┌─ Source text

You are viewing a plain text version of this content. The canonical link for it is here.
Posted to dev@santuario.apache.org by Vishal Mahajan <vm...@amberpoint.com> on 2006/11/05 16:02:23 UTC

Re: PATCH: String Comparison in ElementProxy

Hi Raul,

Could you think of a way we can fix the problem without having a 
significant performance hit. This clearly is a blocking issue for me. If 
eventually we decide to change the comparisons to use String.equals() I 
could give you the list of all relevant occurrences in the code.

Thanks,
Vishal

Raul Benito wrote:
> Hi Sean,
>
> The penalty hit is taken when the strings are not equal, sadly of the
> same length.
> And have a lot of common begging characters. That is sadly a common
> problem with namespaces URI, they are more or less equal in length and
> have a lot of damn http://.../... or urn:....: whatever at the
> begining. And that is why Xerces and other DOM implementations  intern
> namespaces URI.

└─

Exercise requirements: According to the message about string comparison in ElementProxy, what do Xerces and other DOM implementations intern?

┌─ Excerpted data

Calculated properties

According to PET-MAD-S 1.6 (machine-learned potential), BaPbZn2Sb2F2 (P21/m) (2 + 2 superlattice) has a G_VRH of 17.54 GPa, a polycrystalline Young's modulus (Hill) of 44.16 GPa, a Poisson's ratio (Voigt–Reuss–Hill average) of 0.259, a longitudinal sound velocity vl (polycrystalline) of 2.836 km/s, a transverse wave speed cT in a polycrystalline solid of 1.618 km/s and an elastic Debye temperature θD of 187.0 K.
According to vdW-DF3-opt1, VIr2 (C2/m) (remark: doubtful: it includes the strain energy of another functional's geometry) has a formation energy of -0.42 eV/atom.
According to HSE, an isolated sheet of SnGeTe₂ (bilayer, 180° twist, Sn on top of Ge) (remark: doubtful) has a vacuum work function of 4.93 eV.
According to r²SCAN, Ir₂Ta (Cmmm) has an average volume per atom of 15.3 Å³/atom.
At the HSE06+D3 level, GaAlSe₂Te (R3m) (remark: doubtful) shows a calculated E_gap of 0.88 eV.
According to PET-OMat-S (machine-learned potential), Co₃Ir₂ (I4/mmm) has a C44 of 177.3 GPa, a highest zone-center phonon frequency of the computed cell of 237.6 1/cm, a Poisson's ratio (Voigt–Reuss–Hill average) of 0.231, a longitudinal sound velocity vl (polycrystalline) of 4.925 km/s, a transverse wave speed cT in a polycrystalline solid of 2.911 km/s and an elastic Debye temperature θD of 415.4 K.
According to rigid-ion Morse (force field), ZnMgO₂ (P3m1) (superlattice with a 1 + 1 repeat) has an average volume per atom of 11.8 Å³/atom.
According to HISS, TaHfTi₂C₂N₂ (C2/m) (superlattice with a 2 + 2 repeat) has a DOS near EF (about ±0.4 eV) of 0.260 states/eV per atom.
At the GGA-PBEsol level, RhNiW (C2/m) (superlattice with a 2 + 2 repeat) shows a formation energy of -0.15 eV/atom.
According to r²SCAN, Zr₂ScLaP₄ (P2₁/m) (superlattice with a 2 + 2 repeat) has a calculated E_gap of 0.00 eV.
According to HSE, Co₃Fe₃Pd₂Pt₂ (Pmm2) (superlattice with a 1 + 1 repeat) has a DOS near EF (about ±0.4 eV) of 0.379 states/eV per atom, a degree of spin polarisation around EF of -41.92 % and a maximum local spin moment of 3.441 μ_B.
At the optB88-vdW level, Cu₂SrO₂ (I4₁/amd) shows a harmonic mean of the directional hole effective masses of 0.807 m_e.
At the MACE-MPA-0 (machine-learned potential) level, AuAgTi₂ (P2/m) (superlattice with a 4 + 4 repeat) shows a formation energy of -0.14 eV/atom.
At the r2SCAN+D3(BJ) level, TiZrSe₄ (C2/m) shows a formation energy of -1.42 eV/atom.
At the HSE level, BeGa2Te4 (I-4) shows a crystallographic density Dx of 5.451 g/cc, a mean NN distance of 2.515 Å, a cell length a of 5.839 Å, a c-axis length of 11.77 Å and an average distance from Ga to its 4 nearest neighbors of 2.639 Å.
According to DFT-LDA, GaAlFe₂Co₄ (Pmmn) (superlattice with a 2 + 2 repeat) has an incompressibility of 232 GPa.
According to GGA-PBEsol, CaPbCu4O6 (Pmm2) (1 + 1 superlattice) has a transverse wave speed cT in a polycrystalline solid of 1.952 km/s and an elastic Debye temperature θD of 277.9 K.
According to HSE, SnSiO₄ (Cmmm) has a median of the energy distribution of optical transitions of 13.35 eV.
According to GGA-PBEsol, Cu₃KRbCsAsP (R3m) (superlattice with a 1 + 1 repeat) has a C33 of 47.19 GPa, a C44 of 7.67 GPa, a highest zone-center phonon frequency of the computed cell of 367.9 1/cm, a Poisson's ratio (Voigt–Reuss–Hill average) of 0.384, a longitudinal sound velocity vl (polycrystalline) of 2.724 km/s and a transverse wave speed cT in a polycrystalline solid of 1.181 km/s.
At the GGA-PBEsol level, Cu₂GeSSe₂ (Cmc2₁) shows an average volume per atom of 20.0 Å³/atom.
At the vdW-DF-cx level, Ga₂AuPdZr₂ (P-6m2) (superlattice with a 1 + 1 repeat) shows a formation energy of -0.68 eV/atom.
According to GGA-PBEsol, Ba2MoWO8 (I-4) (1 + 1 superlattice) (remark: doubtful) has a harmonic mean of the directional hole effective masses of 3.030 m_e.
According to mBJ, NbSeSH (R3m) (1 + 1 superlattice) has a harmonic mean of the directional hole effective masses of 0.873 m_e.
At the rev-vdW-DF2 level, a sheet of ZnSnO3 (remark: doubtful) shows a vacuum work function of 5.68 eV.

└─

Expected output: Namespaces URI.